[Serusers] How rest of call is steered to same rtpproxy instance ( was Re: Running multiple instances of rtpproxy...)

Wed Apr 1 07:56:36 CEST 2009

IUaki Baz Castillo wrote:
 > Very interesting. Let me [ask] a question:
 >
 > You are setting "=1" for all the RtpProxies nodes. This means that
 > when you call "force_rtpproxy()" it will choose one of them randomly.
 >
 > In case an initial INVITE-200 is handled by RtpProxy A, and later a
 > re-INVITE arrives, how do you get "force_rtpproxy()" contacts the
 > same RtpProxy A during re-INVITE transaction?
 >

First off, the default isn't random.  Having a higher weight increases
the opportunity for calls to be assigned to a given rtpproxy, but the
choice for a given call is not random.  When you run multiple
instances, you will quickly notice that some rtpproxy processes
burn more CPU than others, which can be for a variety of reasons,
including getting more calls than others because the distribution 
across rtpproxy instances isn't perfectly even even if you ask for
it to be.  You'll see why that happens in a moment.
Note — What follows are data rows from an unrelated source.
Q: What does ωB97X-D3(BJ) give for gaseous ZnMe2(OMe2)⁺ (doublet, cation of: (dimethyl ether)dimethylzinc)?
A: The maximum Hirshfeld spin population on a single CH3 ligand is 0.62 and the Hirshfeld spin population on the dimethyl ether ligand is 0.01.

Task: estimate the ωB97X-D3(BJ) result for gaseous ZnMe2(NMe3)⁺ (doublet, cation of: dimethyl(trimethylamine)zinc).
Answer: maximum Hirshfeld spin population on a single CH3 ligand 0.69 and Hirshfeld spin population on the trimethylamine ligand 0.01

Q: What does ωB97X-D3(BJ) give for gaseous SiMe2(OEt) (name: ethoxodimethylsilicon)?
A: The maximum Hirshfeld spin population on a single CH3 ligand is 0.10 and the Hirshfeld spin population ρs(OEt) is 0.10.

Task: estimate the ωB97X-D3(BJ) result for gaseous SnMe3(NHMe)⁻ (doublet, anion of: trimethyl(methylamido)tin) (remark: the ion is at best metastable).
Answer: maximum Hirshfeld spin population on a single CH3 ligand 0.22 and Hirshfeld spin population on the methylamido ligand 0.26

Q: What does ωB97X-D3(BJ) give for gaseous GeMe3(OSiH3)⁺ (doublet, cation of: trimethyl(siloxy)germane)?
A: The maximum Hirshfeld spin population on a single CH3 ligand is 0.67 and the Hirshfeld spin population on the siloxo ligand is 0.10.

Task: estimate the ωB97X-D3(BJ) result for gaseous AlMe2(OiPr)⁺ (doublet, cation of: isopropoxodimethylaluminium (DMAI)).
Answer: maximum Hirshfeld spin population on a single CH3 ligand 0.68 and Hirshfeld spin population of the OiPr group 0.06

Q: What does ωB97X-D3(BJ) give for gaseous GaMe2(O2CH)⁺ (doublet, cation of: (formato)dimethylgallium)?
A: The maximum Hirshfeld spin population on a single CH3 ligand is 0.70 and the Hirshfeld spin population on the formato ligand is 0.02.

Q: What does ωB97X-D3(BJ) give for gaseous AlMe3(AsH3)⁺ (doublet, cation of: (arsine)trimethylaluminium)?
A: The maximum Hirshfeld spin population on a single CH3 ligand is 0.76 and the Hirshfeld spin population on the arsine ligand is 0.01.

Q: What does ωB97X-D3(BJ) give for gaseous SnMe3Br⁺ (doublet, cation of: bromotrimethyltin)?
A: The maximum Hirshfeld spin population on a single CH3 ligand is 0.70 and the spin population (Hirshfeld) of the bromine atom is 0.07.

Task: estimate the ωB97X-D3(BJ) result for gaseous AlMe2(hfac)⁺ (doublet, cation of: (hexafluoroacetylacetonato)dimethylaluminium).
Answer: maximum Hirshfeld spin population on a single CH3 ligand 0.70 and Hirshfeld spin population on the hexafluoroacetylacetonato ligand 0.04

Simulation summary

## tetragonal Cu2Mo (I4/mmm, no. 139)
LDA+SOC results
electronic density of states near the Fermi level (within about 0.2 eV): 0.620 states/eV per atom
Fermi-surface average of vF: 5.368 10⁵ m/s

Now, I take it you are asking what happens in the case of the INVITE
coming in from the calling party, and later the 183 or 200 comes back
from the called party, and for each of these a force_rtp_proxy()
is performed.  How do you get both directions of the call to go to the
same rtpproxy instance, or if something else changes after the 200 OK,
even though nathelper maintains no call state?  You have three options.

One, run with only one rtpproxy, which seems to be the most common
choice made.  With no choices you have no worries,  but you are very
limited on how many calls you can handle.
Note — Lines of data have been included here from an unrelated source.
DFT results

Q: What does MACE-MPA-0 (machine-learned potential) give for PtCuAl4 (P4/mmm, tetragonal)?
A: The G_Hill is 40.63 GPa, the E_VRH is 108.0 GPa, the C11 is 183.9 GPa, the C12 is 38.23 GPa, the C13 is 79.75 GPa and the C33 is 199.0 GPa.

Task: estimate the GFN1-xTB (tight binding) result for Sn3Ge7 (R3m).
Answer: G_Hill 24.11 GPa, E_VRH 64.34 GPa, C11 95.81 GPa, C12 50.61 GPa, C13 44.75 GPa and C33 111.8 GPa

Q: What does SevenNet-l3i5 (machine-learned potential) give for Sr2TiNbO6 (P4/mmm, tetragonal)?
A: The G_Hill is 81.06 GPa, the E_VRH is 208.6 GPa, the C11 is 308.7 GPa, the C12 is 95.09 GPa, the C13 is 91.64 GPa and the C33 is 294.3 GPa.

As measured, CdSe (F-43m) has a Young's modulus of 53 GPa (film, on GaSb (211)B substrate, nanoindentation). As measured, CdSe (P63mc) has a shear modulus of 15.3 GPa and a Poisson's ratio of 0.37.
Q: What does MACE-MPA-0+D3(BJ) (machine-learned potential) give for zinc-blende cadmium selenide?
A: The G_Hill is 10.95 GPa, the E_VRH is 30.33 GPa, the C11 is 50.77 GPa, the C12 is 40.26 GPa, the C44 is 17.83 GPa and the Poisson's ratio from the Hill-averaged bulk and shear moduli is 0.385.

Task: estimate the PET-OMAD-S (machine-learned potential) result for K2PdC2 (P-3m1, trigonal) (keeping the Rb2PdC2 lattice).
Answer: G_Hill 12.97 GPa, E_VRH 33.42 GPa, C11 24.71 GPa, C12 8.44 GPa, C13 5.68 GPa and C33 239.2 GPa

Task: estimate the PET-OMat-S (machine-learned potential) result for TaTi3Si3Ge (Pm, monoclinic).
Answer: G_Hill 89.28 GPa and E_VRH 224.4 GPa

Task: estimate the PET-MAD-S 1.6 (machine-learned potential) result for YGa2N3 (P-3m1, trigonal).
Answer: G_Hill 94.94 GPa, E_VRH 247.5 GPa, C11 380.1 GPa, C12 156.8 GPa, C13 95.22 GPa and C33 433.2 GPa

Q: What does MACE-MPA-0 (machine-learned potential) give for TiTa2NbSi8 (Pmm2, orthorhombic)?
A: The G_Hill is 99.36 GPa, the E_VRH is 248.6 GPa, the Poisson's ratio from the Hill-averaged bulk and shear moduli is 0.251, the longitudinal acoustic velocity (polycrystalline average) is 6.585 km s⁻¹, the polycrystalline shear wave velocity is 3.797 km s⁻¹ and the elastic-constant Debye temperature T_D is 513.5 K.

Two, force_rtp_proxy() offers the primitive capability of using the "Nn"
flag to literally hard-code a specific rtpproxy instance to go to
without regard to any other factors.  This is only vaguely useful
because it means you have to force all the calls for a given
call-condition (based on some criteria, calling source IP, account
credentials, destination IP, last digit of the called number, etc)
to get some hand-balanced distribution.  If you have six tiny call
sources and one huge one, it doesn't help you much, unless the
last digit trick works for you.

The limitions implicit in having the script specify the proxy to
use via the Nn flag, combined with what I consider to be the most
stupid/horrible missing bit of functionality in SER (that of not
being able to pass variables to functions/modules*), and you
are greatly limited in what smart things you can do to scale
SER+rtpproxy, if you do it via the ser.cfg file.

*I note OpenSER supposedly allows you to pass variables to functions
 (at least reading their lexical scanner seems to have added the
 rules to allow this, but I don't know if it actually works or not.
 I would certainly use it for a large number of other things if
 it was available.)

So choice One limits your ability to scale, and choice Two potentially
means a horribly complex ser.cfg file.   Fortunately, there is
choice Three.

Three, SER quietly (and possibly inadvertantly) takes care of this
issue by using the Call-ID as the variable value that is used to select
the rtpproxy.  The Call-ID string is ground-up in a hashing algorithm
(see select_rtpp_node() in modules/nathelper/nathelper.c) and a value
between 0 and N comes out of that, and that combined with the total
number of weight possibilities selected at start time, skipping any
disabled proxies (presumably because they became unresponsive in the
past) dictates which rtpproxy that call will be sent to.  So the
distribution is not at all random nor does it do a traditional
ascending/descending orderly assignment to rtpproxy instances like
one might find in circuit assignments in TDM or CAS trunk groups,
and what I thought the behavior would be when I first read what
little documentation there was on how the weighting system worked.
The even distribution of the calls across the instances of rtpproxy
that have even weighting values still depends on how good the
hashing algorithm is, and having a good mix of incoming Call-IDs.
In practice, it will usually be somewhat off-balance, favoring one
proxy over others at any given time.  Just make sure you have
enough CPU capacity so that any rtpproxy instance has room to a
little hot.   If you are using an OS that allows you to lock
processes to specific CPUs, don't use that feature on rtpproxy,
unless you are giving each rtpproxy 100% of its own CPU.

So, this means that each time force or unforce rtpproxy calls,
this same hash gets performed on the same Call-ID for a given call,
and except for rare cases where a proxy has failed, you will end up
sending the force/unforce for a given Call-ID to the same rtpproxy
instance every time.  At least, this is how I read the source code.

I'll point out that if the initial selection of rtpproxy from
the first force_rtp_proxy() of a given call session had simply been
recorded as an integer somewhere with the other trivia that is
maintained for the duration of a given call session, nathelper
wouldn't have to burn cycles and time recomputing the hash as
many as additional three times for the typical call (two more
force_rtp_proxy() calls for 183 and 200 responses, then an
unforce_rtp_proxy() to tear things down), but that's the limited
behavior that exists in there today.